The Solicitors Regulation Authority (SRA) should this week publish a list of those law firms which were to have closed on 29 December because they failed to secure professional indemnity insurance, Legal Futures has learned.
There has been a groundswell of concern among solicitors over the SRA’s admission last week that it was not sure whether all 116 affected firms had actually stopped practising.
There have been reports of law firms asking opposing solicitors for evidence of their insurance before remitting any money in conveyancing transactions.
The SRA has confirmed to us that a list is likely to be published on Friday.
We understand that reasons against doing this included that the SRA does not publicise other firms that close down, and that there would still be protection for clients through the compensation fund if a firm did practise without insurance.
As of 18 December, the SRA had established that there were 117 firms without PII; however, one managed to find insurance on 27 December.
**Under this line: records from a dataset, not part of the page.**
Compound	Symmetry	Case	Method	Workfunction [eV]
Pd4Al13Sc14 (010)	Cm	-	ML-GGA-PBEsol	3.87
PtTi3N2	P63/mmc	(11-22) surface	ML-r²SCAN	3.60
Ca3La12Sc5N15	P2	(103) surface	ML-r²SCAN	2.37
ZnNi3 (001)	P4/mmm	-	ML-r²SCAN	4.37
NdB4 (311)	P4/mbm	-	ML-r²SCAN	3.60
AgIn6W (112)	P4/mmm	-	ML-r²SCAN	4.15
Cu2La3 (210)	P4/mbm	-	ML-r²SCAN	2.92
In4TiLi3 (11-23)	R-3m	-	ML-r²SCAN	3.76
HfNb3C3N	P4/mmm	(103) surface	ML-r²SCAN	3.34
Zn2SiTe4	P-3m1	(01-14) surface	ML-r2SCAN+rVV10	5.09
Pt6Ge2N (101)	P4/mnc	-	ML-GGA-PBEsol	5.21
FeAlB3 (101)	Cmcm	-	ML-r²SCAN	4.62
BiMg4 (231)	I4/m	-	ML-r²SCAN	3.68
Zn4Au3Ba (001)	P4/mmm	-	ML-r²SCAN	1.88
FeCoN2 (102)	I-42d	-	ML-r²SCAN	5.03
Cu2Pd3 (010)	Cmmm	-	ML-r²SCAN	5.05
MnTaLiH6 (110)	F-43m	-	ML-r²SCAN	3.67
Mn2Rb3S4 (31-1)	C2/c	-	ML-r2SCAN+rVV10	3.55
TlSc4S2 (130)	Cmcm	-	ML-r2SCAN+rVV10	3.48
LaW2As5	P4/mmm	(100) surface	ML-r²SCAN	4.44
Co2Zr6N (203)	C2/m	-	ML-r²SCAN	3.75
OMg2Au3 (30-31)	P6/mmm	-	ML-r²SCAN	4.31
VMo3 (010)	Cmcm	-	ML-r²SCAN	4.62
GaRu2Ba (0001)	R-3m	-	ML-r2SCAN+rVV10	1.90
AlZn2Hf (101)	P4/mmm	-	ML-GGA-PBEsol	4.12
RhInZn6Ca2N2 (001)	Pmm2	-	ML-r²SCAN	3.60
Pd3As (130)	Cmcm	-	ML-r²SCAN	4.89
Au3Ga2 (01-12)	R-3m	-	ML-r²SCAN	4.57
Al2MoSi (100)	I-4m2	-	ML-r²SCAN	4.35
Ga4Zr2Mg9Sm3 (10-12)	P-3m1	-	ML-r²SCAN	3.59
AlYB4 (101)	P4/mmm	-	ML-r²SCAN	3.69
Sr2ZnAl7	P4mm	(100) surface	ML-r²SCAN	3.73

However, thus far the SRA has refused to say how many of the remaining firms have definitely closed their doors.
There was a spate of non-cooperation with the regulator as the 29 December deadline approached, even among firms that previously had been in contact, meaning some may now be operating without cover.
The SRA resorted last week to issuing a public warning to firms “to come clean about their insurance position”.
SRA guidance warns solicitors closing their firms that they must take care not to practise or be held out as practising when tying up loose ends. They would not be practising if they submit bills of costs, account to clients for monies held on their behalf, deal with outstanding balances under the SRA Accounts Rules or make arrangements for the disposal or safekeeping of old files and documents.
However, if they were to respond to a query from the Land Registry or submit an application for registration in respect of a client’s matter, they would be practising.
The court has accepted that solicitors who do not have a practising certificate may sign a bill of costs for work done when they did have such a certificate, but this must be made clear on the bill.
Solicitors can continue to use their firm’s notepaper in dealing with outstanding administrative tasks, but it needs to make clear that the firm has closed, as should responses to any telephone calls taken.